IN MID SEPTEMBER 2023, hardly two months before the Madhya Pradesh elections, the police arrested four persons for attempting to place an idol of Sarasvati within the premises of the Kamal Maula Masjid, in the town of Dhar. The persons arrested were associated with the Akhil Bharat Hindu Mahasabha, a Hindu nationalist party connected to the Rashtriya Swayamsevak Sangh. The Hindu Mahasabha later claimed that an idol of Sarasvati had spontaneously manifested itself inside the shrine.

The events were an eerie recall of how, in 1949, a supposed manifestation of an idol at the site of the Babri Masjid—also engineered by members of the Hindu Mahasabha—had launched a decades-long political and social dispute. Hindu groups in Dhar claim that the Kamal Maula mosque is, in fact, an eleventh-century structure called the Bhojshala, a school run by the mediaeval emperor Bhoja, and that it was the site of a temple to the deity Sarasvati—also referred to as Vagdevi. Outside the disputed mosques at Ayodhya, Varanasi and Mathura, in Uttar Pradesh, Hindutva organisations have turned their focus on the Kamal Maula Masjid and the Baba Budangiri shrine in Karnataka, seeking political mobilisation in the name of religious beliefs.

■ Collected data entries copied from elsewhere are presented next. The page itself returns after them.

[PBEsol] (100) LaRuNiGa2 surface (P4/nmm, tetragonal), 8.7 Å thick: work function φ = 3.9 eV
[OFR2] Ti3Ru (Cmcm, orthorhombic): density of states within about 0.2 eV of the Fermi energy = 0.949 states/eV per atom
[r2SCAN+rVV10] BaPb2C2O6F2 (R-3m, rhombohedral), 2D slab, 1L: cleavage energy = 0.5 J m⁻²
[r2SCAN] Ta2Nb3C4 (C2/m), neutral Nb interstitial, 27-atom cell: density of states within about 0.4 eV of the Fermi energy = 0.366 states/eV per atom
[optB88-vdW] (110) MgIn2Ga surface (I-4m2, tetragonal), 8.8 Å thick: density of states within about 0.2 eV of the Fermi energy = 0.478 states/eV per atom
[HSE06] (010) Al2NP surface (Cm, monoclinic), 5.2 Å thick: mean NN distance = 1.958 Å, height difference between the highest and lowest nuclei in the film = 4.205 Å, smallest interatomic separation = 1.792 Å
[PBEsol] NdSBr (P21/c, monoclinic): net spin moment = 1.0 μB/atom
[r2SCAN] RuCoNi2Si8 (I4/mmm, tetragonal), neutral Ni_Si center (site 2 of 2), 24-site supercell: average displacement of first-nearest-neighbor atoms away from the defect site = 0.000 Å, maximum host-atom displacement = 0.095 Å
[r2SCAN] (100) Ta2Ge surface (Pnma, orthorhombic), 6.8 Å thick: surface energy γ = 3.0 J m⁻²
[HSE06] Zr3CAs (Cmcm, orthorhombic), P_As center, 1/6 substitution: substitution energy = -0.3 eV
[LDA] awaruite (Ni3Fe), (311) slab, 5.3 Å thick: density of states within about 0.2 eV of the Fermi energy = 1.175 states/eV per atom, spin polarization near the Fermi level = -68.52 %, maximum spin magnetic moment on a single atom = 3.104 Bohr magnetons
[HISS] HfTi2SiC4 (P3m1, trigonal): calculated lowest direct band-gap energy E_dir = 1.838 eV, directionally averaged hole effective mass (harmonic mean) = 1.251 mₑ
Simulation summary

Calculations on a C atom (bonded to 1 H at 1.10 Å and 3 Si at 1.92 to 2.15 Å; 2.2 Å from the defect's centre; 0.9 Å into the amorphous SiO2 from the interface at the Si face (0001) of 4H-SiC) at an O vacancy (charge +2; 2.0 Å into the amorphous SiO2 from the interface at the Si face (0001) of 4H-SiC) in a stack of N-incorporated SiO2 on the polar surfaces of 4H-SiC with HSE06 hybrid DFT (remark: one small model of the interface; atoms move off their sites) yield a ground-state IAO charge of C of -0.90 e.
According to HSE06+D3, lithium indium disulfide (LiInS2) (space group Pna21) has a calculated direct band gap of 3.47 eV. In the lab, LiInS2 (Pna21) shows a band gap of 3.6 eV.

{"compound": "hexagonal LaLuNi6Cu4", "space_group": "P6/mmm", "method": "HISS+SOC", "calculated electronic band gap [eV]": 0.0}
{"compound": "stannite-type Cu2ZnGeS4", "system": "-1.5% biaxial (001) strain at constant perpendicular cell length", "method": "HSE06", "calculated electronic band gap [eV]": 1.8, "experiment": "unstrained Cu2ZnGeS4 (stannite, I-42m): band gap = 2.25 eV (300 K, direct)"}
{"compound": "monoclinic ZrWSn2S8", "space_group": "C2/m", "method": "HSE06", "calculated electronic band gap [eV]": 0.0}
{"compound": "rhombohedral Cd2Be2S3Se", "space_group": "R3m", "method": "PBEsol", "calculated electronic band gap [eV]": 1.6}
{"compound": "tetragonal BaMg2P2", "space_group": "I4/mmm", "method": "r2SCAN+rVV10", "calculated electronic band gap [eV]": 1.0}
{"compound": "monoclinic NiSc2S4", "space_group": "C2/m", "method": "HSE06", "remark": "not the ground state", "calculated electronic band gap [eV]": 2.2}
{"compound": "monoclinic AlB5P5As", "space_group": "Pm", "system": "+1% axial strain in the [010] direction", "method": "LDA", "remark": "doubtful: the gap is so narrow that the bands may be crossed or inverted", "calculated electronic band gap [eV]": 0.0}
{"compound": "6H-SiC", "space_group": "P63mc", "system": "+0.5% biaxial strain in the (10-10) plane", "method": "LC-ωPBE", "calculated electronic band gap [eV]": 7.8, "experiment": "unstrained SiC (6H, P63mc): band gap = 2.9 eV (298 K)"}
Computed values

1. Pd7Au4Cd in P-1, (001) surface: RPBE workfunction 5.04 eV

DFT results

Within DFT-r2SCAN, monoclinic lithium tetrachlorogallate [P21/c, no. 14] is found to have a magnetization M of 0.00 μB per atom.
orthorhombic YSc3P4 (yttrium scandium phosphide) [Cmmm, no. 65] was studied in r2SCAN+rVV10, where its magnetization M equals 0.00 μB per atom.
Hf4TaRu5 [P4/mmm] was studied in DFT-r2SCAN, where its magnetization M equals 0.00 μB per atom.
Within r2SCAN+U, triclinic CrSiF6 [P-1, no. 2] (remark: the magnetic order is undecided) is found to have a magnetization M of 0.50 μB per atom.
tetragonal Be7ZnSn8As16 (beryllium zinc tin arsenide) [I-4, no. 82] was studied in r2SCANh, where its magnetization M equals 0.00 μB per atom.
rhombohedral intermetallic YTi2Fe9 [R-3m, no. 166] was studied in DFT-r2SCAN, where its magnetization M equals 1.47 μB per atom.
trigonal Al35IrN36 (aluminum iridium nitride) [P3m1, no. 156] was studied in DFT-r2SCAN, where its magnetization M equals 0.00 μB per atom.
Within r2SCANh, tetragonal CuInSiTe4 [I-4, no. 82] is found to have a magnetization M of 0.00 μB per atom.
Within rev-vdW-DF2, InAsTe3 [P21/m] is found to have a magnetization M of 0.00 μB per atom.
Within DFT-PBEsol, tetragonal TiZn2Ge (titanium zinc germanide) [P4/mmm, no. 123] is found to have a magnetization M of 0.00 μB per atom.
Within r2SCAN+rVV10, tetragonal Ag2MgGeO4 [I-4, no. 82] is found to have a magnetization M of 0.00 μB per atom.
orthorhombic TlNbB2O6 [Pna21, no. 33] was studied in DFT-r2SCAN, where its magnetization M equals 0.00 μB per atom.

- MgZn2Se2Te in Imm2: LDA computed band gap 1.09 eV
- Y2SnN in R-3m: HSE06 computed band gap 0.00 eV
- γ-PdCl2 in P21/c: rev-vdW-DF2 computed band gap 0.36 eV
- (110)-oriented Co5Si surface in P4/mmm, 3.6 Å thick layer: HSE06 computed band gap 0.00 eV
- Y4C2Te in R-3m: PBEsol computed band gap 0.00 eV
- LaNiCuGa in R3m, (11-20) surface, 4.2 Å film: HSE12s computed band gap 0.00 eV
- Ag2TeI4 in I4/m, (100) surface, 16.0 Å film: HLE17 computed band gap 1.16 eV
- (100)-oriented TiNi2Al5 surface in I4/mmm, 5.9 Å thick layer: HSE12s computed band gap 0.00 eV
- RhMnNi2Se8 in C2/m: HSE06 (remark: not the ground state) computed band gap 0.00 eV
- Mg2AlGa3Ge2N8 in Cm: HSE06 computed band gap 1.83 eV
- (110)-oriented HfZrSi2 surface in P4/mmm, 13.3 Å thick layer: r2SCAN computed band gap 0.00 eV
- CdZn4O5 in I-4: r2SCAN+D4 computed band gap 0.78 eV
- (110)-oriented NaCl-type SrS surface, 6.3 Å thick layer: HSE06 computed band gap 2.22 eV; vs experimental value: bulk SrS (Fm-3m): band gap = 4.1 eV (298 K)
- (100)-oriented CsCaMnCl6 surface in C2, 3.5 Å thick layer: HSE06 computed band gap 2.32 eV
- Pt2PdNi6 in P42/mnm, (100) surface, 3.8 Å film: PBEsol+DMFT computed band gap 0.00 eV
- MgAg2SnTe2Se2 in Fmm2: PBEsol computed band gap 0.00 eV
- CuAgP2Se2 in Pmc21: HSE06 computed band gap 0.00 eV
- Rb2TeO2F4 in C2/m: GW (G0W0 from r2SCAN) computed band gap 7.01 eV
- CuMnGaSeS2 in P1: PBEsol+DMFT (remark: not the ground state) computed band gap 1.25 eV
- Ti2Ag in I4/mmm, (101) surface, 14.1 Å film: HISS computed band gap 0.00 eV
- Cu3Al3SiSe8 in P-4: MS2 computed band gap 1.74 eV
- (110)-oriented Mg3La4Y surface in P4/mmm, 8.2 Å thick layer: HSEsol computed band gap 0.00 eV
- Rb4Mg2IClBr6 in C2/m: evGW0@r2SCAN computed band gap 5.91 eV
- Ca2Pd4InSn, (10-10) film, about 8 Å thick, with Sr for the outermost Ca: HSE06 computed band gap 0.00 eV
Simulation summary

According to ωB97M-V//r2SCAN+rVV10, TMA/AlN(10-10) (clean surface) (1.08 intact molecules per nm²) (remark: not checked against measurements; at best metastable, as a reacted form is lower in r2SCAN+rVV10) has an adsorption energy (against half a free Al2Me6 molecule) of -2.57 eV.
DFT results

DFT (r2SCAN) gives tetragonal Ba₂TaMoO₆ (space group P4/mmm) an energy of formation of -2.98 eV per atom.

DFT (PBE) gives trigonal ZrSe₂ (space group P3̄m1) an energy of formation of -1.36 eV per atom.

DFT (r2SCAN) predicts that SrNi2O5 (space group C2/c) has an energy of formation of -1.53 eV per atom.

DFT (r2SCAN) gives LaPtAl (space group P21/c) an energy of formation of -1.04 eV per atom.

r2SCAN+U predicts that monoclinic Mn₇O₆F₂ (space group Cm) has an energy of formation of -2.07 eV per atom.

DFT (r2SCAN) gives orthorhombic ordered Sr₀.₅Ca₀.₅MgSi (space group Pmc2₁) an energy of formation of -0.48 eV per atom.

DFT (r2SCAN) predicts that ThZrC2 (space group I41/amd) (no spin) has an energy of formation of -0.54 eV per atom.

r2SCAN+U predicts that triclinic CsWF₆ (space group P1̄) has an energy of formation of -2.97 eV per atom. As measured, CsWF6 (phase not stated) has a formation enthalpy of -2253 kJ/mol (single crystal).

r2SCAN+rVV10 predicts that tetragonal MnS (space group P4/nmm) has an energy of formation of -1.02 eV per atom. In experiments on MnS (amorphous), the formation enthalpy is -51.1 kcal/mol (298 K, precipitated, pink).

DFT (r2SCAN) gives orthorhombic GdPt (space group Pnma) an energy of formation of -1.28 eV per atom. Experiment gives it a formation enthalpy of -218.6 kJ/mol (powder, direct synthesis calorimetry).

optB86b-vdW gives SrRe2O8 (space group I4/m) an energy of formation of -2.13 eV per atom.

DFT (r2SCAN) predicts that ScRu2C2 (space group P-3m1) has an energy of formation of -0.25 eV per atom.

DFT (r2SCAN) predicts that orthorhombic ordered Ga₀.₇₅Al₀.₂₅ (space group Pmn2₁) has an energy of formation of 0.03 eV per atom.

r2SCAN+U+rVV10 predicts that tetragonal CsFe₂Cl₇ (space group I4/mmm) has an energy of formation of -1.22 eV per atom.

DFT (PBE) predicts that rhombohedral ordered Ta₀.₅Nb₀.₅C (space group R3̄m) has an energy of formation of -0.57 eV per atom.

DFT (PBE) predicts that orthorhombic Na₂SeO₄ (space group Fddd) has an energy of formation of -1.36 eV per atom. In the lab, Na2SeO4 (Fddd) shows a formation enthalpy of -1076.5 kJ/mol (298.15 K, critically evaluated selected value, solution calorimetry).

Simulation summary

We ran MACE-MPA-0 (machine-learned potential) on a neutral vacancy on the O sublattice in tetragonal MgO (No. 139) (under -1.2% of biaxial strain in the (001) plane, 32-atom cell, Mg-rich) and found that its ΔE_f is 1.92 eV. When C54 TiSi2 (Fddd) is calculated with PBE, the formation energy is -0.56 eV per atom. Measurements on it find a formation enthalpy of -42.9 kcal/mol, or -0.62 eV/atom (298 K). When cubic BSb (No. 216) is calculated with PBEsol, the compression modulus is 106 GPa. We ran PBE on rhombohedral In₂AlGaO₆ (No. 146) and found that its electron band mass is 0.21 m_e. We ran PW91 on the (100) face of orthorhombic Ga₂Al₃P₃As₂ (No. 44) (4.0 Å film) and found that its E_vac − E_VBM is 5.76 eV. When the (100) surface of AgCuIn4 (I422) (13.5 Å film) is calculated with PBEsol, the work function Φ is 4.06 eV. When triclinic Zn₄Sn₂SiGeN₈ (No. 1) is calculated with r2SCAN, the directionally averaged hole effective mass (harmonic mean) is 0.520 m_e. We ran LDA on a neutral Te-on-Se antisite (site 5 of 5) in trigonal Cd₅HgSe₅Te (No. 156) (36-atom cell, from the pure elements) (remark: doubtful: it includes the strain energy of another functional's geometry) and found that its ΔE_f is 0.42 eV. We ran HSE06@PBE on the (010) face of monoclinic AlB₂N₃ (No. 8) (7.9 Å film) and found that its E_vac − E_VBM is 5.97 eV. When the (0001) face of dhcp Al (No. 194) (11.6 Å film) is calculated with rSCAN, the work function Φ is 4.20 eV. As measured, Al (phase not stated) has a work function of 4.3 eV (very clean surface, typical value). When a two-dimensional crystal of β-GaSe (3 layers) is calculated with MACE-MPA-0+D3(BJ) (machine-learned potential), the cleavage energy E_cl is 0.34 J/m2. We ran PBE on the (100) face of orthorhombic HfZrO₄ (No. 59) (3.6 Å film) and found that its conduction band minimum below the vacuum level is 2.37 eV.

Eu2AlSiO6 in P4/mmm, tetragonal
functional: r2SCAN
energy above competing phases: 29 meV/atom
states at Fermi level: 0.87 per eV per atom

PbYMn2O6 in Pmc21, orthorhombic
functional: r2SCAN
net magnetic moment: 0.7 μB/atom

NpRu2Si2 in I4/mmm, tetragonal
functional: PBE
density: 9.85 g/cm³
energy above competing phases: -61 meV/atom
cohesive energy: 6.16 eV/atom
states at Fermi level: 0.75 per eV per atom

Ag2TeBr4 in P-1, triclinic
functional: r2SCAN+rVV10
volume: 29 Å³/atom

A15 Ti3Hg in Pm-3n, cubic
functional: PBEsol+DMFT at 600 K with a fixed double counting, paramagnetic
paramagnet's gap by DMFT: 0.0 eV
mass enhancement by DMFT: 1.2
electronic heat capacity coefficient γ by DMFT, per formula unit: 13.5 mJ/(mol K²)
largest instantaneous local moment along one axis by DMFT: 1.70 μB
paramagnet's largest lasting local moment along one axis by DMFT: 0.2 μB

PbS (lead monosulfide) in Ima2, orthorhombic
functional: PBE
computed band gap: 1.7 eV
experiment: PbS (phase not stated): band gap 0.4 eV (298 K, depends on assumed effective masses, p-n junction measurements)

Cs2CuGaCl6 in Imm2, orthorhombic
functional: r2SCAN+rVV10
formation energy: -1.7 eV/atom

LiBaCuS2 in P4/nmm
functional: HSE06
computed band gap: 1.7 eV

Computed values

Within r2SCAN meta-GGA, HgCd$_2$S$_3$ [I$\bar{4}$m2] ((001) in-plane biaxial strain of +1%) (remark: without LO-TO splitting) is found to have a top optical phonon of 278 cm⁻¹.
Zn$_3$CdMg$_2$O$_6$ [P3m1] was studied in MACE-MPA-0 (machine-learned potential), where its elastic constant C44 equals 56.10 GPa.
Ti₄VGa₅(1 1 0) surface [P4/mmm, tetragonal], 3.9 Å slab by DFT (r2SCAN) => nearest-neighbor distance averaged over all atoms 2.733 angstrom, film thickness (nucleus to nucleus) 2.126 angstrom, shortest interatomic distance 2.725 angstrom
AgBS2 [C2/c], (001) surface, 11.6 Å film by DFT (r2SCAN) => nearest-neighbor distance averaged over all atoms 1.997 angstrom, film thickness (nucleus to nucleus) 10.69 angstrom, shortest interatomic distance 1.736 angstrom
BaCuGe₃, (100)-cut slab, ca. 9 Å thick, in the ordered crystal's own setting, outermost Cu sites occupied by Pt by DFT (PBEsol) => nearest-neighbor distance averaged over all atoms 2.648 angstrom, out-of-plane distance between the outermost atoms 6.910 angstrom, nearest-neighbour separation between a substitutional atom and the host film 2.434 angstrom
Pd5Se [C2/m], (010) surface, 6.5 Å film by DFT (r2SCAN) => nearest-neighbor distance averaged over all atoms 2.511 angstrom, film thickness (nucleus to nucleus) 4.501 angstrom, shortest interatomic distance 2.447 angstrom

Simulation summary

According to PBE+U, FeNaP2O7 (space group #4) has a heat of formation of -2.52 eV per atom.
At the SevenNet-0 (machine-learned potential) level, PbTiSr2O6 (space group #123) shows a B0 of 130 GPa.
At the DFT (PBEsol) level, ZnCd5S6 (space group #156) shows an average volume per atom of 23.8 Å³ per atom.
At the DFT (r2SCAN) level, C49 zirconium disilicide shows an electronic DOS in a window of about ±0.2 eV centered on the Fermi energy of 0.233 states/eV per atom.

| Formula | Symmetry | System | Theory | Remark | Result |
|---|---|---|---|---|---|
| HfTiAsP | No. 186 | - | OFR2 | - | mean atomic volume 17.2 Å³ per atom |
| TiNi3SiGe | P-6m2 | at 6 GPa | DFT (r2SCAN) | - | unit-cell edge length a 4.104 Å; length of lattice vector c 4.951 Å; crystallographic density D_x 7.465 g/cm3; average nearest-neighbor distance ⟨d_NN⟩ 2.386 Å; shortest Ge–X distance (X in the first shell) 2.369 Å; longest Ge–neighbour distance in the first coordination sphere 2.687 Å |
| Y6As2Sb3Bi | No. 12 | - | OFR2 | - | DOS within ~0.4 eV of E_F 0.132 states/eV per atom |
| CaCu2As2 | No. 129 | - | SevenNet-0 (machine-learned potential) | - | lowest optical phonon frequency at Γ (imaginary shown as negative) 40.03 cm⁻¹ |
| NpBi | Fm-3m | - | MACE-MPA-0 (machine-learned potential) | - | mean atomic volume 32.7 Å³ per atom |
| Ti4RuCo4Ni | No. 123 | - | DFT-PBEsol | - | mean atomic volume 12.4 Å³ per atom |
| BeZnSeTe | No. 25 | ε_biax = -2% in the (010) plane | evGW@r2SCAN | - | calculated band gap 2.62 eV |
| La2OsCuSi4 | No. 38 | - | DFT (r2SCAN) | - | calculated band gap 0.00 eV |
| PbZrN2 | No. 166 | - | GW (G₀W₀@HSE06) | - | calculated minimum vertical band gap 1.704 eV |
| Co5Ge3 | No. 65 | - | PET-OMat-S (machine-learned potential) | - | arithmetic mean of the Voigt and Reuss shear moduli 82.64 GPa; VRH Young's modulus 215.1 GPa; Poisson's ratio (Hill) 0.301; polycrystalline longitudinal sound velocity 5.655 km s⁻¹; v_t (polycrystal) 3.015 km s⁻¹; Debye characteristic temperature from elastic data 441.7 K |
| InGaB2As4 | No. 8 | P = 10 GPa | hybrid DFT (HSE06) | - | calculated minimum vertical band gap 0.993 eV; median of the optical transition energies 5.224 eV |
| Zn6SSe2Te3 | Aem2 | - | hybrid DFT (HSE06) | - | energy relative to the Pmm2 ordering -0.938 meV per atom |
| WMo2S2Te4 | No. 156 | - | rev-vdW-DF2 | - | calculated band gap 0.00 eV |
| Pd4NiCoSn2 | No. 47 | - | SevenNet-0 (machine-learned potential) | without LO-TO splitting | highest optical phonon frequency at Γ 188 cm⁻¹ |
| MgHgCdTe3 | No. 156 | - | PBE0@PBE | - | calculated minimum vertical band gap 1.648 eV |
| CaZnCdSO6 | No. 146 | - | DFT-PBEsol | - | m_e* 0.32 m0 |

DFT results

crystal  symmetry  system  method  relative energy of the ZrBeSi-type phase in the random-phase approximation [meV/atom]  absolute RPA energy difference relative to the ZrBeSi-type structure [meV/atom]
AuScSi  F-43m  type: ZrBeSi  the RPA on a second structure type (on r2SCAN's orbitals)  0.0  0.0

Within LDA, Ge3N2P2 (P21/m) is found to have a formation energy from the elements of 0.03 eV atom⁻¹.
HfTiMoN3 (P3m1) was studied in PET-OMAD-S (machine-learned potential), where its formation energy from the elements equals -1.37 eV atom⁻¹.
Within PBE, Sb2PAs (R3m) is found to have a formation energy from the elements of 0.19 eV atom⁻¹.
MgCd5O6 (P3m1) was studied in BLYP (remark: doubtful: it includes the strain energy of another functional's geometry), where its formation energy from the elements equals -1.45 eV atom⁻¹.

| crystal | symmetry | theory | remark | alloy formation enthalpy from the P2/m parent compounds Sr2CaSnTe4 and Sr2CaSnSe4 [meV atom⁻¹] |
|---|---|---|---|---|
| SnCaSr2TeSe3 | Pm | rSCAN | doubtful: it includes the strain energy of another functional's geometry | 20.80 |
| SnCaSr2Te2Se2 | P2/m | rSCAN | doubtful: it includes the strain energy of another functional's geometry | 48.67 |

Compound, Space group, Case, Functional, Remark, Surface formation energy [J m-2]
B8Li3N9, Cm, (2 0 1) surface plane, r2SCAN+rVV10, -, 0.64
CaHNiSi, Pnma, "(1 0 3) surface plane, non-spin-polarized", r2SCAN+rVV10, -, 1.08
CsGe2Sr, Pmmn, (0 0 1) surface plane, DFT-PBE, -, 0.04
KS2Sc, R-3m, (10-14) surface plane, DFT-PBE, -, 0.30
Li2Pt, P6/mmm, (30-31) surface plane, DFT-r2SCAN, -, 0.93
3R-AgCoO2, -, "(11-20) surface plane, non-spin-polarized", r2SCAN+rVV10, -, 1.95
Hf2IrAl3, R-3m, (11-23) surface, DFT-r2SCAN, -, 2.05
CuFe2S6, P21/c, "(1 0 0) surface plane, different surface termination, without spin polarization", r2SCAN+rVV10, -, 1.19
BaAgGe, P63/mmc, (10-13) surface, DFT-PBE, -, 0.60
CeRh2In, Fm-3m, (110) surface, DFT-PBE, -, 0.75
Ba2Bi, I4/mmm, (110) surface, DFT-PBE, perhaps lowered by a distortion, 0.31
BRe2, I4/mcm, (0 0 1) surface plane, DFT-PBE, -, 2.33
BaBeHP, P3m1, (01-12) surface plane, r2SCAN+rVV10, -, 0.90
AcSi2P2N7, Pmn21, (211) surface, DFT-r2SCAN, may be polar, 1.93
Ga4Zr5, P63/mcm, (10-12) surface plane, DFT-r2SCAN, -, 1.77
LaN2Th, I41/amd, (1 0 0) surface plane, DFT-r2SCAN, -, 0.89
tetragonal CaSi2, -, (1 0 1) surface plane, DFT-r2SCAN, -, 0.77
NOP, P32, (11-20) surface plane, DFT-r2SCAN, may be polar, 1.72
Ac3Ge2Pt, Pnma, (2 0 1) surface plane, DFT-r2SCAN, -, 0.83
F2Hg, P-3m1, (10-13) surface plane, rev-vdW-DF2, perhaps lowered by a distortion, 0.13
Mo2SbTa7, P4/nmm, (0 0 1) surface plane, r2SCAN+rVV10, -, 0.37
Al2O7Rh2Zn, P63mc, (10-11) surface plane, DFT-r2SCAN, may be polar, 2.17
TaMoAs2S4, P2/m, (001) surface, DFT-r2SCAN, -, 0.05
Ac2Ni2Hg, Cmmm, "(010) surface, no spin", r2SCAN+rVV10, -, 0.90
IrRe, Pmma, (1 0 0) surface plane, DFT-r2SCAN, -, 3.07
BaPtSi3, I4mm, "(110) surface, another cut", DFT-PBE, -, 0.85
AsHf, P-6m2, (20-21) surface plane, r2SCAN+rVV10, -, 1.63
LiPtGa2, Fm-3m, (331) surface, DFT-PBE, -, 0.81
KN7P4, Pmn21, (0 0 1) surface plane, DFT-r2SCAN, may be polar, 1.61
LaRu2Si2, I4/mmm, (001) surface, r2SCAN+rVV10, -, 1.60
CuH2LiPd2, Cmmm, (1 1 0) surface plane, r2SCAN+rVV10, -, 1.15
AcPdP, I41md, (105) surface, DFT-r2SCAN, -, 1.10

{"compound": "ScHfSi2", "space_group": "Amm2", "system": "pair: Hf Sc", "method": "PET-MAD, in a cluster expansion on structures that the potential relaxed and DFT didn't", "remark": "not scaled to DFT", "fractional antisite occupancy at 1000 K from a cluster expansion fitted to a machine-learning interatomic potential and scaled to DFT [%]": 50, "ordering energy ΔE_ord (CE of a machine-learned interatomic potential, with scaling to DFT) [meV per atom]": -7}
DFT results

We ran optB86b-vdW on fcc Au and found that its volume is 17.5 Å³/atom. Experiment gives it a volume of 16.88 Å³/atom (293 K, diffraction).
When orthorhombic AlGaN2 in Cmmm is calculated with vdW-DF3-opt2, the volume is 11.6 Å³/atom.
We ran HSEsol on tetragonal Au2Nb3 in I4/mmm (under 3 GPa pressure) and found that its volume is 17.1 Å³/atom. When Au2Nb3 (I4/mmm) at ambient pressure is measured, the volume is 17.34 Å³/atom (diffraction).
We ran r2SCAN meta-GGA on TaW2N3 in R32 and found that its volume is 10.4 Å³/atom.
When tetragonal Nb2WAl in P4/mmm is calculated with PET-OMAD-S (machine-learned potential), the volume is 16.6 Å³/atom.
We ran PET-OMat-S (machine-learned potential) on tetragonal Ta3CrMo2 in P4/mmm and found that its volume is 16.2 Å³/atom.
We ran MACE-MPA-0 (machine-learned potential) on tetragonal Fe2B in I4/mcm (at 8 GPa) and found that its volume is 8.7 Å³/atom. Experimentally, Fe2B (I4/mcm) at ambient pressure has a volume of 9.24 Å³/atom (diffraction).
When In4BN2Sb3 in R3m is calculated with r2SCAN+D3(BJ)-ATM, the volume is 22.4 Å³/atom.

Over the past three decades, especially when a Congress government was in charge in Madhya Pradesh from 1998 to 2003, Dhar saw numerous attempts by Hindu groups to lay claim to the site, leading to a series of standoffs between demonstrators and the police. Adhering to guidelines issued by the Archeological Survey of India, in April 2003, the state government allowed Hindus to pray at the site on Tuesdays, and Muslims to offer namaz at the mosque on Fridays. After the mobilisation of the Congress years, tensions over the shrine had been, for the most part, contained by the Bharatiya Janata Party government led by Shivraj Singh Chouhan, which preferred to maintain the status quo during its two decades in power.